Book review: Dudley Moore: An Intimate Portrait

by Rena Fruchter

The rise and fall of Dudley Moore is, by now, a well-known story.

We know all about the club-footed Dagenham boy whose musical brilliance got him into Oxford where, via Beyond The Fringe, he formed a fruitful comic partnership with the Peter Cook. As Cook took to the bottle, Moore took to Hollywood, where, following the triumphs of 10 and Arthur, he descending into a sorry parade of bargain-bucket video fodder and failed marriages before, tragically, his body started to waste away through the ravages of progressive supranuclear palsy.

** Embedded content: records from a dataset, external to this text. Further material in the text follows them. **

[PBE] In2AlPAs2 (space group I-4m2), fixed In2GaPAs2 cell: elastic stiffness coefficient c33 = 84.23 GPa, elastic stiffness coefficient c44 = 40.88 GPa, Poisson's ratio from the Hill-averaged bulk and shear moduli = 0.263, longitudinal sound speed in the polycrystalline material = 4.643 km/s, shear sound speed (polycrystalline) = 2.634 km/s, Debye characteristic temperature from elastic data = 292.2 K
[PBEsol] ordered W0.5Mo0.5S0.5Se1.5 (space group P3m1), +2% (0001) biaxial strain: calculated E_g^dir = 1.257 eV
[PBEsol] HfVSn2S8 (space group C2/m): formation energy per atom = -0.8 eV atom⁻¹
[PBEsol] gallium oxide (space group P-4m2): average volume per atom = 11 A^3/atom [measured: Ga2O3 (C2/m): volume = 10.44 Å³/atom (273 K, diffraction)]
[LDA] Cd3Sc2SiO8 (space group Cm), fixed Cd3Ga2SiO8 cell: calculated E_g^dir = 1.444 eV
[optB86b-vdW] face-centered cubic palladium: DOS within ~0.2 eV of E_F = 2.157 states/eV per atom, Fermi velocity averaged over the Fermi surface = 2.884 10⁵ m/s, Hill-averaged shear modulus G_H = 48.37 GPa, Young's modulus (Voigt–Reuss–Hill average) = 133.7 GPa, elastic stiffness coefficient c11 = 224.4 GPa, elastic stiffness coefficient c12 = 171.3 GPa [measured: shear modulus = 48.1 GPa (293 K), Young's modulus = 112 GPa, C11 = 222.13 GPa (single crystal, 293 K, ultrasonic), C12 = 176.04 GPa (single crystal, 300 K)]
[PBEsol] awaruite (FeNi3), -2% (001) biaxial strain: density = 9.255 g/cm³, mean distance to the closest neighbouring atom = 2.416 Å, shortest Ni nearest-neighbour distance = 2.416 Å, distance from nickel to the furthest atom in its first coordination sphere = 2.469 Å, ε_⊥ (normal to the (001) plane) = 2.223 %
[LDA] Heusler TiCo2Sn (space group Fm-3m): minimum optical phonon frequency ω_min at the Γ point (imaginary modes negative) = 174.6 cm^-1
[PET-MAD-S 1.6 (machine-learned potential)] TaAsCl, two-dimensional (2D) nanosheet, uniaxial ε = +0.8% along the shortest lattice translation: minimum optical phonon frequency ω_min at the Γ point (imaginary modes negative) = 133.5 cm^-1
[MACE-MPA-0 (machine-learned potential)] NbVN2 (space group Pmma): incompressibility = 290 GPa
[rigid-ion Morse (force field)] ordered Zr0.75Ti0.25O2 (space group P-4m2) (remark: doubtful): average volume per atom = 11 A^3/atom
[CHGNet 0.3.0 (machine-learned potential)] rhombohedral indium oxide, +1.5% (0001) biaxial strain: average volume per atom = 13 A^3/atom [measured: unstrained In2O3 (R-3c): volume = 12.61 Å³/atom (diffraction)]
[PBEsol] Hf2TaCN2 (space group Pm): mean distance between the tantalum site and the 6 closest atoms = 2.236 Å
[MACE-MPA-0 (machine-learned potential)] ordered Ga1.5Al0.5O3 (space group R-3): total energy with respect to the R3-ordered phase = 4.075 meV/atom
[PW91] AgCu2In (space group F-43m): DOS within ~0.2 eV of E_F = 0.266 states/eV per atom, Fermi velocity averaged over the Fermi surface = 12.90 10⁵ m/s
[r2SCAN+D3(BJ)] NbWMo2S8 (space group Pmm2): distance from tungsten to the furthest atom in its first coordination sphere = 2.411 Å
[HSE06@PBE] indium phosphate (space group P3121): calculated E_g^dir = 5.106 eV
[PBEsol] iron triantimonide skutterudite, sheared by +3% between the [110] and [001] axes: mean distance to the closest neighbouring atom = 2.506 Å, shortest Sb nearest-neighbour distance = 2.502 Å, distance from antimony to the furthest atom in its first coordination sphere = 2.521 Å
[PBE] NaCu3F7 (space group C2/c), -1.5% biaxial strain in the (010) plane (remark: doubtful): calculated band gap = 0.3 eV
[PBEsol] Cd2ZnTe3 (space group Imm2), +0.75% [001] uniaxial strain: minimum optical phonon frequency ω_min at the Γ point (imaginary modes negative) = 36.16 cm^-1
[PBE] CdNiO2 (space group Fd-3m): formation energy per atom = -0.7 eV atom⁻¹
[HSE06+D3(BJ)] La2TaSbO8 (space group Cm), -1% (010) biaxial strain: calculated E_g^dir = 5.211 eV
[PBEsol] ordered YIn0.5Ga0.5O3 (space group P-6m2), +1% [1-100] uniaxial strain: average lateral strain = -0.350 %
[optB88-vdW] MoReS4, sheet: vacuum work function = 4.8 eV
[PBEsol] Ga3AlN2As2 (space group Cmm2), +1% biaxial strain in the (001) plane: average volume per atom = 16 A^3/atom
[PBEsol] CuFeBr4 (space group Cmmm): calculated band gap = 0.0 eV
[MEAM (force field)] L10 CuNi, +3% [100] uniaxial strain (remark: without LO-TO splitting): highest-frequency Γ mode without LO–TO splitting = 274 cm^-1
[r2SCAN] Li2AsPS6 (space group Cm), +1% biaxial strain in the (100) plane: calculated band gap = 1.8 eV
[PBE0@PBE] zinc blende boron phosphide (space group F-43m): calculated E_g^dir = 4.982 eV [measured: BP (F-43m): smallest direct gap = 4.25 eV (film, photo- and electroreflectance)]
[PBE+D3(BJ)] In2GaSb3 (space group P3m1): incompressibility = 44 GPa
[PBEsol] aluminum arsenate (space group I-4), +1.6% (001) biaxial strain: ε_⊥ (normal to the (001) plane) = -1.163 %
[HSE06@PBE] In2GaAl3N6 (space group Cm), -0.75% biaxial strain in the (001) plane: calculated band gap = 2.6 eV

Rena Fruchter’s new memoirs cover this less well-documented later years, from the time his slurred speech and failed coordination attracted accusations that he was a real-life drunk, like Arthur, to his death in 2002 at 66.

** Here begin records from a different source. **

Calculated properties

According to r2SCAN with HSE06's shift, amorphous Hf0.91La0.09O1.955 (remark: a learned potential made the glass) has a calculated band gap energy by the Tauc method of 5.55 eV and a n at 633 nm of 2.088.

At the r2SCAN with HSE06's shift level, amorphous Al0.48Y0.39Hf0.13O1.565 (remark: a learned potential made the glass) shows a calculated band gap energy by the Tauc method of 5.83 eV and a n at 633 nm of 1.881.

According to r2SCAN with HSE06's shift, amorphous Hf0.45Si0.36Mg0.13Al0.06O1.84 (remark: a learned potential made the glass) has a calculated band gap energy by the Tauc method of 5.92 eV and a n at 633 nm of 1.831.

According to r2SCAN with HSE06's shift, a-Si₀.₅P₀.₂₆B₀.₂₄Ox (remark: a learned potential made the glass) has a calculated band gap energy by the Tauc method of 7.80 eV and a n at 633 nm of 1.476.

According to r2SCAN with HSE06's shift, amorphous Al0.35Hf0.23Lu0.23Ti0.19O1.71 (remark: a learned potential made the glass) has a calculated band gap energy by the Tauc method of 4.55 eV and a n at 633 nm of 1.953.

At the r2SCAN with HSE06's shift level, amorphous Hf86Si8Lu6 oxide (remark: a learned potential made the glass) shows a calculated band gap energy by the Tauc method of 5.50 eV and a n at 633 nm of 2.038.

According to r2SCAN with HSE06's shift, amorphous In0.19Ge0.38Te0.43 (remark: a learned potential made the glass; this method failed a lab check: Tauc gap, between like materials) has a calculated band gap energy by the Tauc method of 0.264 eV.

According to r2SCAN with HSE06's shift, amorphous Ti54Al46 oxide (remark: a learned potential made the glass) has a calculated band gap energy by the Tauc method of 4.10 eV and a n at 633 nm of 2.139.

According to r2SCAN with HSE06's shift, amorphous HfAlZrOxNy (Hf:Al:Zr = 68:18:14, O:N = 82:18) (remark: a learned potential made the glass) has a calculated band gap energy by the Tauc method of 4.23 eV and a n at 633 nm of 2.196.

At the r2SCAN with HSE06's shift level, amorphous Ge0.52Ti0.3Hf0.18O2 (remark: a learned potential made the glass) shows a calculated band gap energy by the Tauc method of 4.42 eV and a n at 633 nm of 1.929.

At the r2SCAN with HSE06's shift level, amorphous As0.07Sb0.23Te0.41S0.29 (remark: a learned potential made the glass; this method failed a lab check: Tauc gap, between like materials) shows a calculated band gap energy by the Tauc method of 0.836 eV.

According to r2SCAN with HSE06's shift, amorphous SiYMgAlOxNy (Si:Y:Mg:Al = 52:21:17:10, O:N = 80:20) (remark: a learned potential made the glass) has a calculated band gap energy by the Tauc method of 5.25 eV and a n at 633 nm of 1.773.

According to r2SCAN with HSE06's shift, amorphous Hf88Al7Si5 oxide (remark: a learned potential made the glass) has a calculated band gap energy by the Tauc method of 5.63 eV and a n at 633 nm of 2.033.

According to r2SCAN with HSE06's shift, amorphous Si78Al22 oxynitride with 51% N (remark: a learned potential made the glass) has a calculated band gap energy by the Tauc method of 5.24 eV and a n at 633 nm of 1.815.

According to r2SCAN with HSE06's shift, amorphous SiCaZrOxNy (Si:Ca:Zr = 58:28:14, O:N = 74:26) (remark: a learned potential made the glass) has a calculated band gap energy by the Tauc method of 4.40 eV and a n at 633 nm of 1.817.

At the r2SCAN with HSE06's shift level, amorphous Sb0.32Te0.55Se0.13 (remark: a learned potential made the glass; this method failed a lab check: Tauc gap, between like materials) shows a calculated band gap energy by the Tauc method of 0.726 eV.

At the r2SCAN with HSE06's shift level, amorphous Hf0.65Ga0.35O1.825 (remark: a learned potential made the glass) shows a calculated band gap energy by the Tauc method of 5.24 eV and a n at 633 nm of 2.023.

At the r2SCAN with HSE06's shift level, amorphous Ge0.39Te0.54Se0.07 (remark: a learned potential made the glass; this method failed a lab check: Tauc gap, between like materials) shows a calculated band gap energy by the Tauc method of 0.419 eV.

At the r2SCAN with HSE06's shift level, amorphous Si0.5Al0.3Ge0.2O1.85 (remark: a learned potential made the glass) shows a calculated band gap energy by the Tauc method of 5.67 eV and a n at 633 nm of 1.543.

According to r2SCAN with HSE06's shift, amorphous SiAlOxNy (Si:Al = 52:48, O:N = 60:40) (remark: a learned potential made the glass) has a calculated band gap energy by the Tauc method of 4.98 eV and a n at 633 nm of 1.784.

According to r2SCAN with HSE06's shift, amorphous Al59Hf41 oxide (remark: a learned potential made the glass) has a calculated band gap energy by the Tauc method of 5.81 eV and a n at 633 nm of 1.876.

At the r2SCAN with HSE06's shift level, amorphous Si66B25Li9 oxide (remark: a learned potential made the glass) shows a calculated band gap energy by the Tauc method of 7.66 eV and a n at 633 nm of 1.486.

According to r2SCAN with HSE06's shift, amorphous La0.54Zr0.39Si0.07O1.73 (remark: a learned potential made the glass) has a calculated band gap energy by the Tauc method of 5.31 eV and a n at 633 nm of 2.057.

At the r2SCAN with HSE06's shift level, amorphous Ge30Te49Se21 (remark: a learned potential made the glass; this method failed a lab check: Tauc gap, between like materials) shows a calculated band gap energy by the Tauc method of 0.797 eV.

Fruchter, an accomplished concert pianist and classical music critic, shared Moore’s only unwavering passion: music. It’s what brought them together and surely kept them together.

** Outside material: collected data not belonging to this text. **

Formula; Space group; System; Functional; Remark; Result
Co2NiCu2; R-3m; (10-11) slab, film 6.4 angstroms in thickness; vdW-DF2; -; net moment 0.82 μB per atom
TaNbW4; P-3m1; (10-10) slab, film 11.7 angstroms in thickness; LDA; doubtful; density of states within about 0.2 eV of the Fermi level 0.697 states/eV per atom
Sb2AsSe2; C2/m; -; rev-vdW-DF2; -; energy of formation -0.18 eV per atom
Cu2CdSiSe4; Pmn21; C substituting for Se (site 2 of 3), 1 in 16; SevenNet-0 (machine-learned potential); -; substitution energy 2.85 eV
OsTlO3; R-3; neutral missing O atom (v_O), 40 atoms per supercell; PBEsol; -; "net spin moment of the cell 0.000 μB; largest spin moment on one atom 0.714 μB"
NbWRuCo5; Pmm2; neutral missing Nb atom (v_Nb), 32 atoms per supercell; r2SCAN; -; "mean outward shift of the defect site's first shell of neighbours -0.062 Å; largest shift of a host atom 0.106 Å"
hexagonal tantalum diboride; -; Sb substituting for Ta (Sb_Ta), x_Sb = 12.5%; PBEsol; -; density of states within about 0.4 eV of the Fermi level 0.324 states/eV per atom
TiAu2; I4/mmm; Sr substituting for Ti (Sr_Ti), sublattice concentration 1/9; r2SCAN; -; "density of states within about 0.4 eV of the Fermi level 0.506 states/eV per atom; spin polarisation near the Fermi level 36.04 %; net spin moment of the cell 3.766 μB; largest spin moment on one atom 0.517 μB"
beta-TaNO; -; (110) slab, film 7.0 angstroms in thickness; LDA; -; ionization potential 5.57 eV
magnesium methanide; Fm-3m; (110) slab, film 7.7 angstroms in thickness; PBEsol+D3(BJ); -; electron affinity 3.65 eV
K2AuBi; Cmcm; Ge substituting for Bi (Ge_Bi), sublattice concentration 1/8; PBEsol; doubtful; calculated widest gap near the Fermi level 0.489 eV
YPd5Te; P4/mmm; neutral interstitial Y (Y_i), supercell size: 28 atoms, reference: pure elements; r2SCAN; -; defect formation energy -0.71 eV
Pt4NiAu; P4/mmm; neutral missing Pt atom (v_Pt) (next to 4 Ni and 8 Pt), 24 atoms per supercell; LDA; -; "density of states within about 0.4 eV of the Fermi level 1.351 states/eV per atom; spin polarisation near the Fermi level -9.05 %; net spin moment of the cell 2.599 μB; largest spin moment on one atom 0.388 μB"
Sr3La4O9; R3; neutral O vacancy (site 2 of 3), 32-atom cell; r2SCAN; -; "mean outward shift of the defect site's first shell of neighbours 0.157 Å; largest shift of a host atom 0.840 Å"
CdHg5Se2Te4; Cm; neutral interstitial Se (Se_i), supercell size: 36 atoms, reference: pure elements; r2SCAN; doubtful: it includes the strain energy of another functional's geometry; defect formation energy 1.36 eV
GaAl3AsSb3; P3m1; (11-20) slab, film 10.7 angstroms in thickness; LDA; -; electron affinity 4.19 eV
CdZn3S3Se; P3m1; neutral Zn-on-Cd antisite (next to 4 S), 48-atom cell; r2SCAN; -; "mean outward shift of the defect site's first shell of neighbours -0.163 Å; largest shift of a host atom 0.195 Å"
Ta4Mo3; R-3m; -; AM05; -; density of states within about 0.4 eV of the Fermi level 0.796 states/eV per atom
CaLaN4; C2; neutral interstitial N (N_i), 24 atoms per supercell; r2SCAN; -; density of states within about 0.4 eV of the Fermi level 0.435 states/eV per atom
Pb8Sn2Se3S3Te4; Amm2; -; r2SCAN; -; mean electron mass 0.47 electron masses
VMo; Fd-3m; (110) slab, film 10.8 angstroms in thickness; HSE06; -; work function 4.71 eV
Pt2AuSn4; R-3m; -; PET-OMat-S (machine-learned potential); -; "shear modulus (Hill average) 23.81 GPa; Young's modulus (Hill average) 65.68 GPa; elastic constant C11 116.1 GPa; elastic constant C12 75.51 GPa; elastic constant C13 68.15 GPa; elastic constant C33 167.1 GPa"
Ti2CoNi2Si4; P3m1; (11-20) slab, film 7.7 angstroms in thickness; r2SCAN; -; "mean distance to the nearest neighbour 2.296 Å; distance between the film's outermost nuclei 5.926 Å; shortest distance between two atoms 2.222 Å"
tetragonal iron disilicide; -; Ru substituting for Si (Ru_Si), sublattice concentration 1/16; optB88-vdW; -; density of states within about 0.4 eV of the Fermi level 0.453 states/eV per atom
Hg2ZnTe3; Cc; -; HSE06; -; energy of formation -0.39 eV per atom
W2Au10Zn3Pd; Amm2; -; PBEsol; -; energy of formation 0.11 eV per atom
BaNiCu2; R3m; neutral Ni vacancy, 32-atom cell, from the pure elements; r²SCAN+rVV10; -; defect formation energy 0.62 eV
GeSi2; Amm2; neutral missing Si atom (v_Si) (site 4 of 4), 36 atoms per supercell; HISS; -; calculated gap between filled and empty levels 0.164 eV
nickel tungsten oxide; P2/c; Gd substituting for W (Gd_W), sublattice concentration 1/4; r2SCAN; "not the ground state; doubtful: it includes the strain energy of another functional's geometry"; substitution energy 1.64 eV
Ba2CuZn; P63/mmc; -; r2SCAN; -; energy of formation -0.12 eV per atom
L12 PtNi3; Pm-3m; Au substituting for Ni, 1 in 24; PBEsol; -; "density of states within about 0.4 eV of the Fermi level 1.505 states/eV per atom; spin polarisation near the Fermi level -49.17 %; net spin moment of the cell 17.49 μB; largest spin moment on one atom 0.703 μB"
Mn2IrRhCo2Al2; P-4m2; neutral Mn-on-Rh antisite (Mn_Rh), 32 atoms per supercell; PBEsol; doubtful; "density of states within about 0.4 eV of the Fermi level 0.563 states/eV per atom; spin polarisation near the Fermi level 75.07 %; net spin moment of the cell 30.05 μB; largest spin moment on one atom 2.988 μB"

Dudley was lucky to have a friend like Rena. His relationships with women were always rocky, and such a good platonic pal was a godsend. She became his most solid constant in his later life; a companion through a turbulent fourth marriage and, ultimately, the woman who cared for him as his physical condition slowly, painfully deteriorated in the New Jersey home he brought next to hers.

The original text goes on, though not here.